California’s agriculture sector has exceeded expectations during the most severe drought in recorded history at the cost of massive but unsustainable groundwater pumping. Continued groundwater overdraft, while reducing the economic impacts of the drought for the agricultural sector now, has shifted the burden to others, including current and future generations forced to dig deeper wells, find alternative drinking water sources, and repair infrastructure damaged by subsidence. That is the conclusion of the new study, Impacts of California’s Ongoing Drought: Agriculture, released today by the Pacific Institute, an independent global water think tank.
This new study is the first comprehensive analysis of the actual impacts of the drought on California agricultural revenue and employment through 2014 – the last year for which data are available. The study, drawing on data from the USDA National Agricultural Statistics Survey and the California Employment Development Department, analyzes acreage, revenue, and employment figures from 2000-2014. Production costs, impacts on animal or nursery products, or regional impacts are not examined because these data are not yet available. The study’s results provide critical insight into how the state can maintain a healthy agriculture sector in a future likely to see less water, more extreme weather, and greater uncertainty.

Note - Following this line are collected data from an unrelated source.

{"formula": "WMo6Co9Ta3", "sg": "R-3m, no. 166", "xc": "ML-r2SCAN", "unscreened plasma energy of free electrons [eV]": 2.70}
{"formula": "Cr5Se2S6I", "sg": "Cmme, no. 67", "xc": "ML-r2SCAN", "spin polarisation at Fermi level [%]": 95}
{"formula": "Ac2O2S", "sg": "P63/mmc, no. 194", "case": "Ac_i defect, at the chemical potential limit most favorable to the defect", "xc": "ML-r2SCAN with HSE06 band edges", "remark": "further charges may be stable", "formation energy with Fermi level at valence band top (charge +1) [eV]": 2.15}
{"formula": "Rh3Ag8Ca3", "sg": "Immm, no. 71", "xc": "ML-r2SCAN", "least unscreened plasma energy over polarisations [eV]": 3.14}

{"formula": "Ge51Sb22Se17Si10 glass", "xc": "ML-r²SCAN+rVV10", "remark": "a learned potential made the glass", "formation energy E_f [eV atom⁻¹]": 0.06}
{"formula": "W81N19 glass", "xc": "ML-r²SCAN", "remark": "a learned potential made the glass", "formation energy E_f [eV atom⁻¹]": 0.22}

California remains the largest agricultural producer in the U.S. in total output and in exports. During the drought, California’s agriculture sector has experienced record-high crop revenue and employment. Last year farmers harvested 640,000 fewer acres, which was 9 percent below pre-drought levels, yet crop revenue remained strong. Indeed, crop revenue peaked in 2013 at $34 billion – the highest level in California history. In 2014, crop revenue declined by $480 million, representing a 1.4 percent reduction from 2013 levels. All economic estimates have been corrected for inflation. Statewide agriculture-related jobs also reached a record-high of 417,000 people in 2014, highlighting the sector’s ability to withstand the reduction of available water.